3. Of Human Feelings
My favorite Prime Time recording is one of the group’s more concise affairs, but that only makes it even more dense. Rarely has Ornette and co.‘s ability to travel along separate musical paths to the same delta been so finely executed. Rhythms collide into catastrophic but cogent funk, and Of Human Feelings proves a danceable despite jagged textures. Be careful, though; this album surges with such purpose that you just might boogie ‘til your legs give out.
4. Change of the Century
Against all odds, Ornette found an even more arrogant title than The Shape of Jazz to Come. Even more bafflingly, he lived up to this name too. More openly giddy than the joyous but declarative Shape, Change demonstrates the solidification of the band’s chemistry and mutual understanding, leading to more confident melodies and variance. Building off its predecessor in every way, this is no less essential to understanding Ornette.
5. Science Fiction
Science Fiction sounds like what the uninitiated have in mind when they think of Ornette Coleman. Forget the melodic strains of the Atlantic years; this is a furious musical assault, more swirling and daunting than even Free Jazz. More of a dividing line between epochs than even the first Prime Time album, Science Fiction plunders the depths of Ornette’s creativity, throwing together fuzz bass, vocals and acoustic instruments played so aggressively they could drown out electrics hooked up to stacks of Marshall amps.
6. Sound Grammar
Technically, only one of eight cuts on the Pulitzer Prize-winning Sound Grammar is an outright re-recording, but much of the album revisits previous compositions for drastically altered sister songs. But this is anything but a rehash, instead reworking various forms the bandleader picked up over the years and mixing and matching them to works across his long, varied career. Ornette seems to use “grammar” here the way the poststructuralists do, as a means of clarifying and establishing the discursive system. As such, Sound Grammar, made nearly 50 years into the artist’s recording career, offers one of the most comprehensive (and comprehendible) summaries of his output available.
7. In All Languages
Split into two halves, one reuniting the classic quartet of Charlie Haden, Don Cherry, and Billy Higgins and the other featuring Prime Time, In All Languages showcases the best of both worlds. It also serves as a demonstration of just how far not only Ornette had come but how much he’d reshaped music. Set against the dense electric sounds of Prime Time, the quartet that used to raise so much hell now sounds conventional, even retro. Repeated compositions across the two discs show how completely Ornette can restructure a basic melody with a different lineup, even as he maintains that melody to prove the method to his madness.
8. Ornette!
Easing off the density of Free Jazz, Ornette! finds the happy(?) medium between that composition and the earlier, more accessible Atlantic work.
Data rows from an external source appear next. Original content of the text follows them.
interface between RhSn and Si (001), with Sr segregation / ML-r2SCAN with HSE06 band edges (remark: this method failed a lab check) / electron barrier 0.5 eV
FePd7Be8 (I4_132) / ML-r2SCAN / energy of formation -0.5 eV per atom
Compound	Symmetry	Case	Functional	Remark	Result
(11-1)-oriented triclinic CrY2H2 surface	P1, #1	-	ML-r2SCAN meta-GGA	-	surface energy σ 1.11 J m⁻²
orthorhombic Sr2Si	Pnma, #62	-	ML-r2SCAN, quasi-harmonic to first order	-	average linear CTE at 300 K (r2SCAN) 14.4 10⁻⁶/K
Li6MgBr8	Fm-3m	-	ML-HSE06 hybrid DFT	-	high-frequency dielectric constant ε_∞ 3.17
a-B33H18N36Nb13 (mass density 2.786 g cm⁻³)	-	-	ML-r2SCAN+rVV10	a learned potential made the glass	E_form -0.61 eV atom⁻¹
monoclinic Cu2FeBeF9	C2/m, #12	-	ML-r2SCAN+U	-	CBM effective mass 22.0 m_0
Y3Hf4Zr9C6N2	P63/mmc	-	ML-r2SCAN meta-GGA	-	elastic shear modulus 86 GPa
Rh2Si–AlGaN2(000-1) interface	-	-	ML-r2SCAN meta-GGA	-	specific interfacial energy 2.15 J m⁻²
KSbO3/La0.5Y0.5ScO3 heterojunction, pseudomorphic on NaSbO3(001)	-	-	an ML model of a dielectric-dependent hybrid + SOC	this method failed a lab check	ΔE_c (La0.5Y0.5ScO3 relative to KSbO3) 3.95 eV
Fddd TiSi2(111) deposited on Pca21 ZrO2(110)	-	-	ML-r2SCAN+rVV10	this method failed a lab check	work of separation (WoS) 1.39 J m⁻²
Ba5Ti2P6	P-1	at 300 K	ML-r2SCAN meta-GGA	-	κ_lat without phonon-isotope scattering 1.41 W/mK
NiBi2 on β-Ga2O3(100)	-	-	ML-r2SCAN with HSE06 band edges	this method failed a lab check	electron barrier height 0.40 eV
CaPb3–InGaP2(001) interface	-	-	ML-r2SCAN with HSE06 band edges	this method failed a lab check	electron barrier height 0.67 eV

compound; space group; case; theory; remark; result
trigonal PtSe2(0001)/cubic ScAs(100) junction; -; -; ML-r2SCAN+rVV10; this method failed a lab check; work of separation 0.51 J/m²
TeO2; R-3m; interstitial O, in the growth that favours it most; ML-r2SCAN+rVV10 with HSE06 band edges; further charges may be stable; formation energy with Fermi level in mid gap 1.11 eV
Pt3Sn(111)/PbI2 monolayer; -; -; ML-r2SCAN+rVV10; -; unrelaxed work of separation 0.34 J/m²
amorphous Sn39Ni27In21Nb13 oxide; -; -; ML-r²SCAN; a learned potential made the glass; static dielectric constant 15.9
MgHgNi2Se4(001) surface; I-42m, #121; from the bulk band edges; ML-HSE; -; ionization potential 6.30 eV
YNiGe(103) surface; Imma, #74; -; ML-r²SCAN; -; work function 3.51 eV
CaPtGa2; Cmcm, #63; -; ML-r²SCAN; -; predicted band gap 0.00 eV
Sn3O2I2; Pnma, #62; -; ML-r²SCAN; -; electronic permittivity 6.41
β-Ga1.5Al0.5O3/β-In0.25Al0.75GaO3 heterojunction, (−201) orientation, at the in-plane lattice constant of β-Sc1.5Ga0.5O3; -; -; an ML model of a dielectric-dependent hybrid + spin-orbit coupling; this method failed a lab check; hole barrier from the first layer into the second -0.08 eV
Sn2SeI2; Pm; -; ML-optB86b-vdW; -; energy of formation -0.42 eV per atom
Ba2Pd3AgSb4(110) surface; P-4m2, #115; -; ML-r²SCAN; -; work function 3.79 eV
ScAsO3(001) surface; Pnma, #62; from the bulk band edges; ML-HSE; -; ionization potential 6.23 eV
Pr2Ir3Al(10-13) surface; P6_3/mmc, #194; -; ML-r²SCAN; -; surface energy 1.60 J/m²
Ca2Ta(PO4)3; Fddd, #70; neutral P vacancy, P-rich growth conditions; ML-r²SCAN; -; defect formation energy 12.34 eV
TiAuTl; F-43m, #216; -; ML-HSE; -; predicted band gap 0.70 eV
Ca4Pa2As3N3; Cmme; N vacancy; ML-HSE; further charges may be stable; transition level above valence band (+1/0) 1.13 eV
Learned estimates of DFT results for materials that may not exist (not calculations):

- BiPrO3 (R-3): ML-DFT-HSE06 ε_inf 4.56
- barium dicarbide (Cmcm): ML-DFT-r2SCAN ion-clamped dielectric constant (r²SCAN) 4.04
- PbBiSbO6 (P-31c): ML-DFT-r2SCAN ε_inf 5.68
- GeSbS (P-1): ML-r2SCAN and r2SCAN+rVV10 ε_inf 10.8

Its four numbers are complex and filled with ideas, but they are also remarkably easy to follow and not a bad place to introduce newcomers. Scott LaFaro’s nimble playing is a particular delight, making his forthcoming death in a car accident all the more tragic. Though it does back off from Free Jazz’s audacity, this album also shows Ornette consolidating the gains he made in that improvisatory maelstrom into compositional clarity. Here is the proof that what Ornette and co. were doing was not just noise.
9. Skies of America
Ornette’s foray into third stream stands as his most ambitious attempt to crystallize his harmolodic theory in composition. The London Symphony Orchestra starts normal but soon leaps into peaks and valleys of spiky instrumental attacks and rending elegies. Though the music is greatly varied, it is all part of a single movement, using recurring motifs and melodies that not only draw upon the composition itself but prior motifs in Ornette’s work. In some cases, they laid the foundation for future extrapolations. On paper, this looks like the ultimate vanity project, but Skies of America is not merely one of Ornette’s most important works but one of his most engaging.
10. Song X
The black sheep of Pat Metheny’s discography is the album that reminds me of his true versatility when the lighter side of his playing grates. But Coleman’s influence shapes even Metheny’s lightest moments, and their collaboration here brings out the best in both. Metheny’s guitar bends and jerks around Ornette’s impassioned saxophone, finding such wonderful harmonies it’s a shame they (so far) haven’t collaborated again. The epic “Endangered Species” is one of the career highlights of both of them.